### Required action
According to the report on forecasting U.S. stock prices, which index serves as a barometer for the manufacturing sector's health?

### Text
_ _ _ _ _ _ _

QF5214

Introduction

In this report, we focus on creating and leveraging a comprehensive database designed to forecast U.S. stock prices by analyzing a combination of macroeconomic indicators, industry data and company-specific indicators. Our database aggregates a wide range of data sources, including Federal Reserve Economic Data (FRED), Global Industry Classification Standards (GICS), and other proprietary datasets, to construct databases at various levels, from macro, to industry to individual stocks, to provide a solid foundation for our forecasting models. We integrate various types of data and feature engineer them - from general economic trends to granular industry and individual stock operating metrics - to paint a detailed picture of the factors that influence stock prices. This report not only outlines the rigorous process of database construction, but also describes how we use this database for analyzing and constructing stock forecasting models.

Data Source

Macro Data

Recognizing the importance of macroeconomic indicators in shaping investor sentiment and stock price dynamics, we have sourced key datasets from the Federal Reserve Economic Data (FRED). Specifically, our database incorporates five critical indexes that are instrumental in analyzing the health and trajectory of the US economy and, by extension, the US stock market. These include the Consumer Price Index (CPI) along with Core CPI, which exclude volatile food and energy prices, providing a clearer view of long-term inflation trends. Additionally, the Producer Price Index (PPI) offers insights into wholesale market conditions, while the Purchasing Managers' Index (PMI) serves as a barometer for the manufacturing sector's health. Unemployment rate figures are included to gauge labor market conditions. Lastly, forecasts of the Federal Open Market Committee (FOMC) rate are incorporated, offering valuable predictions on future monetary policy directions.

_ _ _ _ _ _ _

### Data to examine
Estimates for ideal, clean interfaces

- P63/mmc Zr(0001) on R-3c LaAlO3(0001): surrogate r2SCAN+rVV10 (remark: this method failed a lab check: work of separation) interfacial work of separation 2.08 J/m^2
- ruthenium(10-10) on top of copper(100): surrogate r2SCAN+rVV10 interfacial work of separation 3.94 J/m^2
- P-3m1 NiTe2(0001) on Fm-3m Ag(100): surrogate r2SCAN+rVV10 interfacial work of separation 1.24 J/m^2
- indium monotelluride (100) on top of Zr9S2(001): surrogate r2SCAN+rVV10 interfacial work of separation 2.56 J/m^2
- AuSn(10-11) on top of aluminum diboride (10-11): surrogate r2SCAN+rVV10 interfacial work of separation 1.63 J/m^2
- Fm-3m HfC(100) on Fm-3m LaSe(100): surrogate r2SCAN+rVV10 interfacial work of separation 1.17 J/m^2
- Ba3SnO(110) on top of lithium(100): surrogate r2SCAN+rVV10 interfacial work of separation 0.8 J/m^2
- tin(100) on O-terminated PdCoO2(0001): surrogate r2SCAN+rVV10 (remark: this method has passed no lab check, and failed one on pairs that react) interfacial work of separation 2.57 J/m^2
- LaCd(110) on top of Sr2Ru3O10(100): surrogate r2SCAN+rVV10 interfacial work of separation 3.7 J/m^2
- Fm-3m Ni(110) on Pm-3m BaSnO3(110): surrogate r2SCAN+rVV10 (remark: this method failed a lab check: work of separation) interfacial work of separation 2.18 J/m^2
- Pnma Ni2Si(001) on Pm-3m LaSn3(100): surrogate r2SCAN+rVV10 interfacial work of separation 2.56 J/m^2
- chromia(0001) on top of indium fluoride (0001): surrogate r2SCAN+rVV10 interfacial work of separation 1.33 J/m^2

_ _ _ _ _ _ _

### Result below
The Purchasing Managers' Index (PMI)